TASK PROMPT: Report every line of the listing below in which the string "Cmmm" appears.

DATA TO EXAMINE:
•••
Calculations on zinc germanium nitride (R-3m, no. 166) with DFT-PBE (remark: without LO-TO splitting) yield a highest Γ-point phonon frequency of 612 cm⁻¹. In the lab, ZnGeN2 (Pna21) shows a highest zone-centre phonon of 785.9 cm⁻¹ (single crystal, polarized micro-Raman).
Calculations on Hg2ZnSe3 (I-4m2, no. 119) with DFT-PBE (remark: without LO-TO splitting) yield a highest Γ-point phonon frequency of 185 cm⁻¹.
Calculations on NiAg (R-3m, no. 166) with vdW-DF2 (remark: without LO-TO splitting) yield a highest Γ-point phonon frequency of 217 cm⁻¹.
With DFT (LDA), we obtain for PbCdS2 (R-3m) (remark: without LO-TO splitting) a highest Γ-point phonon frequency of 260 cm⁻¹.
With MACE-MPA-0 (machine-learned potential), we obtain for AgRu (P-6m2) (remark: without LO-TO splitting) a highest Γ-point phonon frequency of 161 cm⁻¹.
Calculations on PbAg2O2 (I41/amd, no. 141) with MACE-MPA-0 (machine-learned potential) (remark: without LO-TO splitting) yield a highest Γ-point phonon frequency of 523 cm⁻¹.
With Stillinger-Weber (force field), we obtain for zinc-blende ZnS (remark: without LO-TO splitting) a highest Γ-point phonon frequency of 473 cm⁻¹. As measured, ZnS (F-43m) has a highest zone-centre phonon of 277 cm⁻¹ (Raman scattering at room temperature).
Calculations on ordered Ga0.75Al0.25As (Amm2, no. 38) (+6.75% shear, axes [100] and [010]) with DFT-PBEsol (remark: without LO-TO splitting) yield a highest Γ-point phonon frequency of 360 cm⁻¹.
With DFT-PBEsol, we obtain for ordered Sn0.5Si0.5C (P-4m2, no. 115) (-1.5% (110) biaxial strain) (remark: without LO-TO splitting) a highest Γ-point phonon frequency of 719 cm⁻¹.
With MACE-MPA-0+D3(BJ) (machine-learned potential), we obtain for a two-dimensional structure of Bi2Se2Te (+2% in-plane biaxial strain) (remark: without LO-TO splitting) a highest Γ-point phonon frequency of 193 cm⁻¹.
With rVV10, we obtain for hexagonal graphite (carbon) (+1% (0001) biaxial strain) (remark: without LO-TO splitting) a highest Γ-point phonon frequency of 1441 cm⁻¹. Experiment gives unstrained C (hexagonal graphite, P63/mmc) a highest zone-centre phonon of 1588 cm⁻¹ (298 K, E1u mode, infrared-active, infrared reflectance).
Calculations on a two-dimensional structure of HfSTe (+1% in-plane biaxial strain) with DFT-PBE (remark: without LO-TO splitting) yield a highest Γ-point phonon frequency of 277 cm⁻¹.
Calculations on PbMoCSn (Pmm2, no. 25) with PET-OMAD-S (machine-learned potential) (remark: without LO-TO splitting) yield a highest Γ-point phonon frequency of 634 cm⁻¹.
Calculations on CoNi2Pt (P2/m, no. 10) with EAM (force field) (remark: without LO-TO splitting) yield a highest Γ-point phonon frequency of 289 cm⁻¹.
Calculations on HgZnSSe (P3m1) (-0.8% biaxial strain in the (0001) plane) with DFT-PBEsol (remark: without LO-TO splitting) yield a highest Γ-point phonon frequency of 314 cm⁻¹.
Calculations on CoAl2 (P-3m1, no. 164) (at 8 GPa) with MACE-MPA-0 (machine-learned potential) (remark: without LO-TO splitting) yield a highest Γ-point phonon frequency of 363 cm⁻¹.
With DFT-PBEsol, we obtain for a two-dimensional structure of Sb2SeTe2 (uniaxial Δa/a_0 = +1%, with a the shortest lattice vector) (remark: without LO-TO splitting) a highest Γ-point phonon frequency of 185 cm⁻¹.
Calculations on Sn3N4 (I-43d) with DFT-PBEsol (remark: without LO-TO splitting) yield a highest Γ-point phonon frequency of 698 cm⁻¹.
With DFT-PBE, we obtain for GaAlN2 (P3m1) (-0.8% biaxial strain in the (11-20) plane) (remark: without LO-TO splitting) a highest Γ-point phonon frequency of 762 cm⁻¹.
Calculations on wurtzite cadmium selenide (uniaxially strained by -1% along [0001]) with PET-OMat-S+D3(BJ) (machine-learned potential) (remark: without LO-TO splitting) yield a highest Γ-point phonon frequency of 188 cm⁻¹.
With vdW-DF-C09, we obtain for marcasite-type ruthenium diantimonide (Pnnm, no. 58) (+2.4% (001) biaxial strain) (remark: without LO-TO splitting) a highest Γ-point phonon frequency of 226 cm⁻¹.
With vdW-DF-cx, we obtain for AlPNAs (P-6m2, no. 187) (remark: without LO-TO splitting) a highest Γ-point phonon frequency of 462 cm⁻¹.
With DFT-PBE, we obtain for RuSi2 (Fm-3m, no. 225) (remark: without LO-TO splitting) a highest Γ-point phonon frequency of 252 cm⁻¹.
With PET-OMat-S (machine-learned potential), we obtain for Hg2MgHfSe4 (P-3m1, no. 164) (remark: without LO-TO splitting) a highest Γ-point phonon frequency of 265 cm⁻¹.
With SevenNet-0 (machine-learned potential), we obtain for PtFeNi6 (Cmmm, no. 65) (remark: without LO-TO splitting) a highest Γ-point phonon frequency of 260 cm⁻¹.
Calculations on CaZnO2 (R3m) with MACE-MPA-0+D3(BJ) (machine-learned potential) (remark: without LO-TO splitting) yield a highest Γ-point phonon frequency of 495 cm⁻¹.
Calculations on 1T-hafnium diselenide (P-3m1, no. 164) (+3.6% shear, axes [11-20] and [0001]) with PBE+D3(BJ) (remark: without LO-TO splitting) yield a highest Γ-point phonon frequency of 220 cm⁻¹.
Calculations on TaW (Cmmm) (+3% uniaxial strain along [100]) with PET-OMAD-S (machine-learned potential) (remark: without LO-TO splitting) yield a highest Γ-point phonon frequency of 192 cm⁻¹.
Calculations on Li2NbBiO6 (R-3, no. 148) (-1% (11-20) biaxial strain) with PET-MAD-S 1.6 (machine-learned potential) (remark: without LO-TO splitting) yield a highest Γ-point phonon frequency of 801 cm⁻¹.
With DFT-PBEsol, we obtain for Sc2O3 (P-3m1) (remark: without LO-TO splitting) a highest Γ-point phonon frequency of 559 cm⁻¹. Experimentally, Sc2O3 (Ia-3) has a highest zone-centre phonon of 669 cm⁻¹ (powder, Raman).
With MACE-MPA-0 (machine-learned potential), we obtain for Au4HfS4 (I-42m, no. 121) (remark: without LO-TO splitting) a highest Γ-point phonon frequency of 298 cm⁻¹.
Calculations on titanium nitride (Fm-3m, no. 225) (constrained to the ScN lattice) with PET-OMAD-S (machine-learned potential) (remark: without LO-TO splitting) yield a highest Γ-point phonon frequency of 360 cm⁻¹.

First-principles data

Compound & Space group & Functional & Result \\
\hline
La2Cu4ZnSn & P-3m1 & r2SCAN meta-GGA & Zn 3d electron count per atom (filled states) 10; barycentre of the filled part of the Zn 3d band referenced to the Fermi energy -7.34 eV; Sn 5s electron count per atom (filled states) 1.4; barycentre of the filled part of the Sn 5s band referenced to the Fermi energy -7.97 eV; Sn 5p electron count per atom (filled states) 3.3; barycentre of the filled part of the Sn 5p band referenced to the Fermi energy -2.79 eV \\
CeHo3S6 & P21/m & r2SCAN meta-GGA & Ce 5d electron count per atom (filled states) 1.7; Ce 4f electron count per atom (filled states) 1.2; occupied Ce 4f band center relative to the valence band maximum -0.23 eV; Ho 5d electron count per atom (filled states) 1.8; S 3p electron count per atom (filled states) 4.7; occupied S 3p band center relative to the valence band maximum -3.02 eV \\
Ag2SiAs2 & I-42d & r2SCAN meta-GGA & Ag 4d electron count per atom (filled states) 9.8; occupied Ag 4d band center relative to the valence band maximum -4.59 eV; Si 3p electron count per atom (filled states) 2.5; As 4s electron count per atom (filled states) 1.6; occupied As 4s band center relative to the valence band maximum -11.59 eV; As 4p electron count per atom (filled states) 3.9 \\
MnAs4 & C2/m & r2SCAN meta-GGA & Mn 3d electron count per atom (filled states) 5.5; barycentre of the filled part of the Mn 3d band referenced to the Fermi energy -3.37 eV; As 4s electron count per atom (filled states) 1.7; barycentre of the filled part of the As 4s band referenced to the Fermi energy -11.43 eV; As 4p electron count per atom (filled states) 3.4; barycentre of the filled part of the As 4p band referenced to the Fermi energy -3.94 eV \\
KNaCe2Br8 & P2/m & r²SCAN+U & K 3p electron count per atom (filled states) 6.0; occupied K 3p band center relative to the valence band maximum -12.60 eV; Ce 5d electron count per atom (filled states) 1.5; Ce 4f electron count per atom (filled states) 1.2; occupied Ce 4f band center relative to the valence band maximum -0.14 eV; Br 4p electron count per atom (filled states) 5.5 \\
LaCuAl2 & Cmcm & r2SCAN meta-GGA & Al 3p electron count per atom (filled states) 2.3; barycentre of the filled part of the Al 3p band referenced to the Fermi energy -2.30 eV \\
La3AcRu & C2/m & r2SCAN meta-GGA & La 5d electron count per atom (filled states) 2.1; barycentre of the filled part of the La 5d band referenced to the Fermi energy -1.35 eV; La 4f electron count per atom (filled states) 0.1; barycentre of the filled part of the La 4f band referenced to the Fermi energy -1.68 eV; Ac 6d electron count per atom (filled states) 2.2; barycentre of the filled part of the Ac 6d band referenced to the Fermi energy -1.16 eV \\
V2Rh3Zn & P4/mmm & r2SCAN meta-GGA & V 3d electron count per atom (filled states) 3.8; barycentre of the filled part of the V 3d band referenced to the Fermi energy -2.28 eV; Rh 4d electron count per atom (filled states) 8.4; barycentre of the filled part of the Rh 4d band referenced to the Fermi energy -3.06 eV; Zn 3d electron count per atom (filled states) 10; barycentre of the filled part of the Zn 3d band referenced to the Fermi energy -7.17 eV \\
LaNi2Zn & R-3m & r2SCAN meta-GGA & Zn 3d electron count per atom (filled states) 9.9; barycentre of the filled part of the Zn 3d band referenced to the Fermi energy -7.32 eV \\
CeScSb & I4/mmm & r²SCAN+rVV10 & Sb 5s electron count per atom (filled states) 1.5; barycentre of the filled part of the Sb 5s band referenced to the Fermi energy -9.79 eV; Sb 5p electron count per atom (filled states) 3.8; barycentre of the filled part of the Sb 5p band referenced to the Fermi energy -3.05 eV \\
Ca5(BO3)3F & Cm & r2SCAN meta-GGA & B 2p electron count per atom (filled states) 1.1; occupied B 2p band center relative to the valence band maximum -4.06 eV; O 2p electron count per atom (filled states) 5.1; occupied O 2p band center relative to the valence band maximum -2.40 eV; F 2p electron count per atom (filled states) 5.8; occupied F 2p band center relative to the valence band maximum -4.12 eV \\
ZrNbSe4 & P2/m & r²SCAN+rVV10 & Zr 4d electron count per atom (filled states) 2.8; Nb 4d electron count per atom (filled states) 4.0; Se 4p electron count per atom (filled states) 4.4; barycentre of the filled part of the Se 4p band referenced to the Fermi energy -3.28 eV \\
•••
EXERCISE RESULT:
With SevenNet-0 (machine-learned potential), we obtain for PtFeNi6 (Cmmm, no. 65) (remark: without LO-TO splitting) a highest Γ-point phonon frequency of 260 cm⁻¹.
Calculations on TaW (Cmmm) (+3% uniaxial strain along [100]) with PET-OMAD-S (machine-learned potential) (remark: without LO-TO splitting) yield a highest Γ-point phonon frequency of 192 cm⁻¹.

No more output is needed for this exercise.